During the two weeks we were there helping with construction, we toiled for long hours alongside dedicated Tanzanians. When we ran into snags in the building process such as power outages and a lack of tools and supplies, the locals would smile at our frustrations and simply say, “pole sana.”
Sana means “very.” However, pole (POE-lee) cannot be directly translated into English. There is no single word in our language that fully captures its meaning.
Pole roughly means, “I see you are going through a difficult experience and I honor your ability to resolve it.”
More than ever, modern business is based on compassion and pole is the essence of true compassion–compassionate detachment.
In our culture, we confuse compassion with regret. Americans will typically say, “I’m sorry” when someone is having a problem. Conversely, Tanzanians understand that within each problem is an opportunity to grow and to discover new and wondrous opportunities so they would never express sorrow that a person is going through a difficult time.
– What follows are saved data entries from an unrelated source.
Calculated properties

| Compound | Symmetry | Case | Theory | N(E) within ~0.4 eV of E_F [states/eV per atom] |
|---|---|---|---|---|
| Ti₂WMoS₂Se₆ | Pmm2 | (010) biaxial strain, ε = -2% | v2-sregTM | 0.530 |
| Ba2AuCuAs2 | Amm2 | - | r2SCAN+rVV10 | 0.144 |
Computed values

compound & space group & system & method & remark & hole mass (harmonic mean over directions) [m_e] \\
\hline
MgInAlO4 & R3m & +1% uniaxial strain along [1-100] & DFT-PBE & doubtful & 2.680 \\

DFT results

At the BLYP level, BeCd4Se3Te2 (Imm2) (at p = 3 GPa) shows a calculated lowest direct band-gap energy E_dir of 0.647 eV.
According to PET-MAD-S 1.6 (machine-learned potential), strontium orthogermanate (I4/mmm) (+2% (001) biaxial strain) has a volume per atom of 13 Å3/atom.
At the DFT-PBEsol level, Na2Ga2OSe3 (C2) shows a calculated lowest direct band-gap energy E_dir of 1.900 eV.
According to HISS, KLi2SbS4 (I-42m) ([110]–[001] shear strain: +4.5%) has a calculated lowest direct band-gap energy E_dir of 3.757 eV.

r2SCAN with spin–orbit coupling predicts that Ba$_3$TeO$_6$ [R$\bar{3}$] has a valence spin splitting of 0.00 meV, a valence spin splitting coefficient α of 0.00 eV Å, a conduction spin splitting of 0.00 meV and a conduction spin splitting coefficient α of 0.00 eV Å. r2SCAN with spin–orbit coupling predicts that CsAc$_2$F$_7$ [Cmmm] has a valence spin splitting of 0.00 meV, a valence spin splitting coefficient α of 0.00 eV Å, a conduction spin splitting of 0.00 meV and a conduction spin splitting coefficient α of 0.00 eV Å. r2SCAN with spin–orbit coupling gives K$_2$GeOS$_2$ [C2/m] a valence spin splitting of 0.00 meV, a valence spin splitting coefficient α of 0.00 eV Å, a conduction spin splitting of 0.00 meV and a conduction spin splitting coefficient α of 0.00 eV Å. r2SCAN with spin–orbit coupling predicts that CsCd$_4$P$_3$ [P4/mmm] has a valence spin splitting of 0.00 meV, a valence spin splitting coefficient α of 0.00 eV Å, a conduction spin splitting of 0.00 meV and a conduction spin splitting coefficient α of 0.00 eV Å.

alpha-quartz beryllium fluoride, shear strain of +1.5% between the [11-20] and [0001] directions / PBE / CBM effective mass 0.67 m_0
WPt2Se6, sheet, on the lattice of WPt2S6 / PBE / calculated energy gap 0.0 eV
Ga1 Ni1 Sm1 (Pnma, No. 62) / PBE (remark: 4f levels left out) / calculated E_CBM − E_VBM over the mesh k-points only (may exceed the true Eg, taken as 0 if below 0.1 eV) 0.00 eV
VTaSe4 (P-6m2) / LDA / magnetization M 0.1 Bohr magnetons per atom
SnReSe4 (P-3m1), at 1.5 GPa / rev-vdW-DF2 / V/N 22 Å3/atom
Sn4Se5Te3 (P3m1) / PBE+D3(BJ) / V/N 27 Å3/atom
zinc orthotellurate (Zn3TeO6) (R3, No. 146) / mBJ (remark: doubtful) / direction-averaged hole mass mh (harmonic mean) 2.268 m_0
cobalt disilicide (CoSi2) (P6/mmm, No. 191), under an applied pressure of 4 GPa / r2SCAN / near-Fermi-level density of states (DOS, window half-width ≈ 0.2 eV) 0.854 states/eV per atom / ⟨vF⟩ 3.996 10⁵ m/s
Pt1 S4 Zr1 (P2/m, No. 10), ε_biax = -3% in the (100) plane / HSE06@PBE / calculated energy gap 1.0 eV
As2 Ga1 In2 P1 (I-4m2, No. 119) / PET-MAD-S 1.6 (machine-learned potential) / lowest q = 0 optical phonon frequency ν_opt (minus sign if imaginary) 62.58 cm^-1
Mo2 N6 Nb1 Zr3 (Cm, No. 8), ε_biax = +0.5% in the (010) plane / PBEsol / near-Fermi-level density of states (DOS, window half-width ≈ 0.4 eV) 0.331 states/eV per atom / strain energy per atom 0.988 meV per atom / average in-plane normal stress (+ tensile, − compressive) 2.908 GPa
Cs2 O8 Sc1 Ta2 (P4/mmm, No. 123) / PBE / ΔEf -2.3 eV/atom
Si1 Sn1 (Pmma, No. 51), ε_biax = -2.4% in the (001) plane / SCAN (remark: doubtful) / lowest q = 0 optical phonon frequency ν_opt (minus sign if imaginary) 80.75 cm^-1
Ag1 Cs6 Cu1 O2 (P-6m2, No. 187), ε_biax = -0.5% in the (0001) plane / PBEsol (remark: doubtful) / direction-averaged hole mass mh (harmonic mean) 1.315 m_0
O6 Pb2 Sn1 Zr1 (P4/mmm, No. 123) / B3LYP / calculated smallest direct gap 4.076 eV
Ba2 Cu1 O6 Te1 (I4/m, No. 87), lattice fixed to that of Sr2CuTeO6 / SevenNet-0 (machine-learned potential) / K0 140 GPa
wurtzite cadmium sulphide (P63mc, No. 186), ε_biax = +0.75% in the (0001) plane / PBE+D3 / calculated energy gap 1.1 eV; vs measured: unstrained CdS (greenockite, P63mc): band gap = 2.4 eV
titanium trialuminide (TiAl3) (Cmmm, No. 65) / optB88-vdW / lowest q = 0 optical phonon frequency ν_opt (minus sign if imaginary) 75.02 cm^-1
niobium diboride (NbB2) (P6/mmm, No. 191), under an applied pressure of 16 GPa / PBEsol / calculated energy gap 0.0 eV; vs measured: NbB2 (P6/mmm) at ambient pressure: band gap = 0 eV (a metal, no gap)
Cd2 S3 Se2 Zn3 (R3m, No. 160), -3% [0001] uniaxial strain / r2SCAN / mean lateral strain ε_lat 0.936 %
As1 Cl1 V1 (P3m1, No. 156), ε_biax = +3% in the (0001) plane / PBE+D3(BJ) / near-Fermi-level density of states (DOS, window half-width ≈ 0.2 eV) 0.703 states/eV per atom / degree of spin polarisation around EF 3.82 % / largest single-site spin moment (m_max) 0.487 μB / strain energy per atom 14.23 meV per atom / average in-plane normal stress (+ tensile, − compressive) 4.339 GPa
CsK2ScV2O8 (P-3m1), -2% uniaxial strain along [11-20] / PBE / V/N 17 Å3/atom
Au1 Li1 S2 (P-1, No. 2), P-1 ordering, 64% unlike pairs / PBE / volumetric mass density 5.053 g cm⁻³ / mean NN distance 2.381 Å / cell parameter a 6.662 Å / b 6.667 Å / c-axis length 9.107 Å
Al1 Ga1 In2 O6 (R3, No. 146) / SevenNet-l3i5 (machine-learned potential) / ΔEf -2.0 eV/atom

Rather, they affirm the person’s capacity to move through the issue.
Imagine how your work and personal life would transform if you simply acknowledged other people’s challenges and affirmed their ability to successfully resolve them.
Compassionate Detachment offers the opportunity to stand firmly in strength and to call forth the strength of others.
Although the word pole is not part of our language, you can practice its meaning thereby empowering yourself and others, “I see you are going through a difficult experience and I honor your ability to resolve it.”